To my thinking, "7 of 9" was like the name forced on this kidnapped child by a horrible cult that violated her mind and body (see also Patty "Tania" Hearst, perhaps an apt analogy), and in her quest to regain her identity, reclaiming her former name seems more preferable to me (meaning it's how I'd feel) than continuing to use her cult name and being constantly reminded of what they did to me.
It's probably more akin to Traci Lords. Her birth name is Nora Louise Kuzma. When she was fourteen, her new stepfather began exploiting her in porn under the name Traci Lords, which lasted until she turned eighteen and used her new status as a legal adult to put an end to it. She then began a mainstream career as an actress using the name Traci Lords, and ultimately legally changed her name to Traci Elizabeth Lords.
And the "four days to Vulcan" line can also include the ship's shakedown cruise and return to Drydock for evaluation before warping off to Vulcan.
Nah. Shakedowns last for weeks to months. TFF takes place between six months to two years after TVH.
 
Bald captain,.. uh...I got nothing.
I'm guessing Earth tones, beige, and the B-plots? That's all I can figure from less than 15 minutes.

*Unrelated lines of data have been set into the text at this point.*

Relaxed structures: AuInSn2

In AuInSn2, every Sn atom was replaced by Ga, Pd or Ag. Each began in the structure of AuInSn2, and the atoms and the lattice relaxed within its symmetry.

AuInSn2 (P4/mmm), relaxed in vdW-DF2 (VASP):
{"group": "P4/mmm", "cell": {"a": 3.702, "c": 8.719}, "sites": [["Au", "1d", 0.5, 0.5, 0.5], ["In", "1c", 0.5, 0.5, 0], ["Sn", "2g", 0, 0, 0.2996]]}

AuInSn2 (P4/mmm), relaxed in HSE06 (our DFT code):
{"group": "P4/mmm", "cell": {"a": 3.414, "c": 8.332}, "sites": [["Au", "1d", 0.5, 0.5, 0.5], ["In", "1c", 0.5, 0.5, 0], ["Sn", "2g", 0, 0, 0.2858]]}

AuInGa2 (P4/mmm), unstable to distortion according to a learned potential, relaxed in PBEsol (our DFT code):
{"group": "P4/mmm", "cell": {"a": 3.139, "c": 7.849}, "sites": [["Au", "1d", 0.5, 0.5, 0.5], ["Ga", "2g", 0, 0, 0.2861], ["In", "1c", 0.5, 0.5, 0]]}

AuInGa2 (P4/mmm), unstable to distortion according to a learned potential, relaxed in vdW-DF2 (VASP) (doubtful: it relaxed to a cell whose proportions differ from the given one's by over 8%):
{"group": "P4/mmm", "cell": {"a": 3.535, "c": 8.303}, "sites": [["Au", "1d", 0.5, 0.5, 0.5], ["Ga", "2g", 0, 0, 0.2993], ["In", "1c", 0.5, 0.5, 0]]}

AuInGa2 (P4/mmm), unstable to distortion according to a learned potential, relaxed in HSE06 (our DFT code):
{"group": "P4/mmm", "cell": {"a": 3.138, "c": 8.17}, "sites": [["Au", "1d", 0.5, 0.5, 0.5], ["Ga", "2g", 0, 0, 0.2891], ["In", "1c", 0.5, 0.5, 0]]}

AuInPd2 (P4/mmm), unstable to distortion according to a learned potential, relaxed in vdW-DF2 (VASP):
{"group": "P4/mmm", "cell": {"a": 3.544, "c": 6.137}, "sites": [["Au", "1d", 0.5, 0.5, 0.5], ["In", "1c", 0.5, 0.5, 0], ["Pd", "2g", 0, 0, 0.243]]}

AuInPd2 (P4/mmm), unstable to distortion according to a learned potential, relaxed in HSE06 (our DFT code):
{"group": "P4/mmm", "cell": {"a": 3.294, "c": 6.185}, "sites": [["Au", "1d", 0.5, 0.5, 0.5], ["In", "1c", 0.5, 0.5, 0], ["Pd", "2g", 0, 0, 0.2425]]}

AuInAg2 (P4/mmm), relaxed in HSE06 (our DFT code):
{"group": "P4/mmm", "cell": {"a": 3.138, "c": 7.698}, "sites": [["Ag", "2g", 0, 0, 0.2633], ["Au", "1d", 0.5, 0.5, 0.5], ["In", "1c", 0.5, 0.5, 0]]}

AuInGa2 (P4/mmm), held on the lattice of AuInSn2, relaxed in r2SCAN (our DFT code):
{"group": "P4/mmm", "cell": {"a": 3.408, "c": 8.397}, "sites": [["Au", "1d", 0.5, 0.5, 0.5], ["Ga", "2g", 0, 0, 0.3161], ["In", "1c", 0.5, 0.5, 0]]}

AuInGa2 (P4/mmm), held on the lattice of AuInSn2, relaxed in PBEsol (our DFT code):
{"group": "P4/mmm", "cell": {"a": 3.379, "c": 8.293}, "sites": [["Au", "1d", 0.5, 0.5, 0.5], ["Ga", "2g", 0, 0, 0.3109], ["In", "1c", 0.5, 0.5, 0]]}

AuInGa2 (P4/mmm), held on the lattice of AuInSn2, relaxed in vdW-DF2 (VASP):
{"group": "P4/mmm", "cell": {"a": 3.703, "c": 8.721}, "sites": [["Au", "1d", 0.5, 0.5, 0.5], ["Ga", "2g", 0, 0, 0.3149], ["In", "1c", 0.5, 0.5, 0]]}

AuInGa2 (P4/mmm), held on the lattice of AuInSn2, relaxed in HSE06 (our DFT code):
{"group": "P4/mmm", "cell": {"a": 3.414, "c": 8.333}, "sites": [["Au", "1d", 0.5, 0.5, 0.5], ["Ga", "2g", 0, 0, 0.3092], ["In", "1c", 0.5, 0.5, 0]]}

The people who made the comparisons, IIRC, were the TNG Days' version of the "STD sucks!" crowd. So their observations were worth a grain of salt. And now I can say for sure.
 
I'm guessing Earth tones, beige, and the B-plots? That's all I can figure from less than 15 minutes.

Only ever having seen like two episodes of Love Boat, I want to be charitable and say the superficial similarity might be to those episodes of TNG where they got random one-off characters on board and then the episode was about their problems and then we never saw them again. TNG could be quite bad on occasion with making the episodes about those one-off randos rather than the main character.

That's not to say TNG didn't have lots of good episodes that were about the main characters, just that it also had those superficially love-boat esque episodes too (not as much as the detractors would have it, but they were there)
 
Love Boat was about characters played by B-listers and aging stars as guests on a cruise ship. They had multiple stories in each episodes that had them interacting with the ship's crew/series regulars. Hmmmm
 
Similarities? I don't see them.

The
Love Boat was about weekly viewing outrageous forms of life, weirder than you ever never even thought possible, acting under their own alien and incomprehensible codes of conduct.

TNG was just about regular people with rubber protheses.
 
At their most base form, there’s similarities in format to The Love Boat when Star Trek is truly week-to-week episodic.

The setting and story themes of The Love Boat and TNG are very different, but the fundamentals of how the story plays out works the same way.
  1. There’s a main cast of characters made up of the main crew that serve different roles aboard the ship, but from week-to-week there’s no heavy emphasis on serialized backstory for those characters and they largely act as the outside observers and mediators to the guest stars who facilitate the action of the stories.
  2. Those guest stars are largely b-list and c-list celebrities who bring new issues, new problems, and their troubles to the ship.
  3. The ship’s crew act in ways to help those characters work through their problems, and in doing so we're shown the character qualities of the main cast and it defines their nature as good people and the ship’s reason and function to exist.
The big difference is that The Love Boat is a comedy centered around stories of relationship problems, like the married couple whose relationship has gone stale, that the crew of the Pacific Princess help them in some way, where Star Trek is a drama that has someone playing a weird non-corporeal alien that’s trying to understand humanity by being a girl’s imaginary friend or a child trying to understand death and loss by imitating Data, that the Enterprise works to resolve.